§ **Selected excerpt**
Burns v. Burns, 56500
Decision Date | 13 January 1988 |
Docket Number | No. 56500,56500 |
Citation | 518 So.2d 1205 |
Parties | Betty BURNS v. Erit Lamar BURNS. |
Court | Mississippi Supreme Court |
C. Collier Carlton, Jr., John B. Riemenschneider, Farese, Farese & Farese, Ashland, for appellant.
James H. Mathis, Corinth, for appellee.
En Banc.
At issue in this appeal is the question of continuance of the judicially imposed rule of interspousal immunity in Mississippi. The Circuit Court of Alcorn, on a motion for judgment on the pleadings, dismissed a complaint filed by Betty Burns, against her husband, Erit Lamar Burns for an alleged assault and battery. The court ruled that the complaint was barred by the doctrine of interspousal immunity. This Court reverses the dismissal of that complaint.
The only facts before the Court are that on August 1, 1984, Erit Burns allegedly assaulted and battered his wife Betty Burns. Thereafter, Betty Burns sued in circuit court to recover for her injuries. In oral argument before this Court, counsel for the parties revealed that Mr. Burns and Mrs. Burns have separated and have filed for divorce in chancery court. 1
Interspousal tort immunity is an ancient common law doctrine founded on the theory of the legal unity of husband and wife. 1 W. Blackstone, Commentaries 433.

§ **Work request**
In the Burns v. Burns court opinion, on what date did Erit Burns allegedly assault and batter Betty Burns?

§ **Entries supplied**

Ti 7.914 1.911 13.78
Ti 0.664 5.27 13.766
Ti 5.597 6.345 13.77
Si -0.939 3.21 14.197
Si 2.944 6.328 14.178
Si -3.218 7.625 14.205
Si 5.445 1.712 14.278
N 3.834 2.238 14.926
O 3.608 3.493 15.46

A slab (N2O2Si32Ti32), relaxed in rev-vdW-DF2 with the first 36 atoms held:
68
Lattice="10.9641 0 0 -4.5495 8.8918 0 0 0 25" pbc="T T F"
Si -0.157 1.901 6
Si 4.657 3.206 6
Si -2.432 6.347 6
Si 2.382 7.652 6
Ti 2.087 3.151 6.142
Ti 6.984 4.295 6.142
Ti -0.188 7.597 6.142
Ti 4.709 8.741 6.142
Ti 1.447 0.019 6.636
Ti 6.344 1.162 6.636
Ti -0.828 4.465 6.636
Ti 4.069 5.608 6.636
Si 3.774 1.107 6.778
Si 8.588 2.413 6.778
Si 1.499 5.553 6.778
Si 6.313 6.859 6.778
Si 8.401 0.67 8.426
Si 2.251 1.975 8.426
Si 6.126 5.116 8.426
Si -0.024 6.421 8.426
Ti -0.319 1.92 8.568
Ti 4.578 3.064 8.568
Ti -2.594 6.366 8.568
Ti 2.303 7.51 8.568
Ti 7.73 3.234 9.062
Ti 1.663 4.377 9.062
Ti 5.455 7.68 9.062
Ti -0.612 8.823 9.062
Si 6.182 1.181 9.204
Si -0.907 4.322 9.204
Si 3.907 5.627 9.204
Si -3.182 8.768 9.204
Si -0.155 0.744 10.852
Si 3.72 3.885 10.852
Si -2.43 5.19 10.852
Si 1.445 8.331 10.852
Ti 8.236 0.689 11.029
Ti 2.174 1.83 11.021
Ti 5.961 5.135 11.029
Ti -0.101 6.276 11.021
Ti 5.316 2.005 11.502
Ti -0.744 3.153 11.495
Ti 3.041 6.451 11.502
Ti -3.018 7.599 11.495
Si 7.625 3.121 11.616
Si 1.519 4.372 11.637
Si 5.35 7.567 11.616
Si -0.756 8.818 11.637
Ti -0.206 0.605 13.348
Ti -2.481 5.051 13.348
Si 1.233 2.725 13.397
Ti 3.591 3.787 13.421
Si -1.042 7.171 13.398
Ti 1.316 8.233 13.421
Si 6.218 3.893 13.467
Si 3.943 8.339 13.467
Ti 7.938 1.885 13.757
Ti 5.663 6.33 13.757
Ti 2.947 0.848 13.942
Ti 0.672 5.294 13.942
Si -0.938 3.162 14.207
Si -3.213 7.608 14.208
Si 5.464 1.713 14.262
Si 3.19 6.159 14.263
N 3.941 2.451 14.91
N 1.667 6.897 14.91
O 3.166 1.549 15.671
O 0.892 5.994 15.671

A slab (N2O2Si32Ti32), relaxed in rev-vdW-DF2 with the first 36 atoms held:
68
Lattice="10.9641 0 0 -4.5495 8.8918 0 0 0 25" pbc="T T F"
Si -0.157 1.901 6
Si 4.657 3.206 6

H 14.001 15.172 6
Ge 2 2 7
Ge 6 2 7
Ge 10.001 2 7
Ge 14.001 2 7
Ge 2 6 7
Ge 6 6 7
Ge 10.001 6 7
Ge 14.001 6 7
Ge 2 10.001 7
Ge 6 10.001 7
Ge 10.001 10.001 7
Ge 14.001 10.001 7
Ge 2 14.001 7
Ge 6 14.001 7
Ge 10.001 14.001 7
Ge 14.001 14.001 7
Ge 0 2 8.414
Ge 4 2 8.414
Ge 8.001 2 8.414
Ge 12.001 2 8.414
Ge 0 6 8.414
Ge 4 6 8.414
Ge 8.001 6 8.414
Ge 12.001 6 8.414
Ge 0 10.001 8.414
Ge 4 10.001 8.414
Ge 8.001 10.001 8.414
Ge 12.001 10.001 8.414
Ge 0 14.001 8.414
Ge 4 14.001 8.414
Ge 8.001 14.001 8.414
Ge 12.001 14.001 8.414
Ge 4.057 0.001 9.822
Ge 7.978 0.002 9.819
Ge 12.058 0.001 9.824
Ge 15.985 -0.001 9.823
Ge 4.012 3.998 9.821
Ge 7.952 4 9.825
Ge 12.023 3.998 9.82
Ge 15.944 3.997 9.819
Ge 4.055 8.006 9.813
Ge 7.989 8.001 9.833
Ge 12.053 7.997 9.831
Ge 15.992 8.005 9.817
Ge 4.018 12 9.829
Ge 7.949 11.999 9.835
Ge 12.012 12.001 9.829
Ge 15.935 11.999 9.826
Ge 10.018 -0.001 11.136
Ge 1.97 4 11.145
Ge 9.987 4.013 11.148
Ge 2.032 8.005 11.143
Ge 1.967 12 11.144
Ge 2.028 15.999 11.144
Ge 10.027 8.013 11.176
Ge 9.98 11.984 11.17
Ge 5.976 4.006 11.314
Ge 13.98 3.999 11.32
Ge 6.013 8.031 11.31
Ge 14.035 8.018 11.309
Ge 5.977 12 11.338
Ge 13.965 11.992 11.335
Ge 6.025 15.999 11.326
Ge 14.027 15.992 11.328
Ge 1.998 1.999 12.532
Ge 10.028 2.015 12.52
Ge 1.995 6.003 12.53
Ge 10.008 5.988 12.547
Ge 1.996 10.002 12.538
Ge 1.996 14 12.533
Ge 10.009 14.01 12.531
Ge 9.989 9.991 12.589
Ge 5.955 6.022 12.736
Ge 14.018 6.017 12.743
Ge 5.98 2.007 12.777
Ge 14.005 1.993 12.782
Ge 6.015 10.008 12.812
Ge 13.974 9.994 12.805
Ge 5.998 14.005 12.794
Ge 13.995 13.994 12.793
Ge 8.047 6.052 14.012
Ge 11.9 1.842 14.102
Ge 3.906 1.872 14.134
Ge 8.097 2.008 14.087
Ge 0.084 2.127 14.126
Ge 0.078 5.878 14.114
Ge 3.907 6.141 14.124
Ge 11.939 6.125 14.058
Ge 3.916 9.872 14.127
Ge 0.073 10.13 14.125
Ge 8.112 10.073 14.14
Ge 0.083 13.868 14.128
Ge 8.089 13.856 14.124
Ge 3.908 14.129 14.128
Ge 11.907 14.095 14.133
Ge 11.903 9.826 14.194
Ge 3.011 4.01 14.906
Ge 0.979 8.005 14.911
Ge 3.009 11.997 14.914
Ge 10.981 11.965 14.916
Ge 0.982 15.998 14.914
Ge 9.054 15.936 14.951
Ge 11.481 4.006 15.186
Ge 8.598 4.067 15.335
Ge 0.615 4.007 15.73
Ge 3.374 8.007 15.744
Sb 8.562 7.981 15.734
Ge 0.618 11.997 15.74
Ge 8.601 11.979 15.711
Ge 3.373 15.998 15.745
Ge 11.44 15.986 15.746
Ge 11.372 7.891 15.761
Ge 10.168 5.033 16.936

§ **Your solution**
August 1, 1984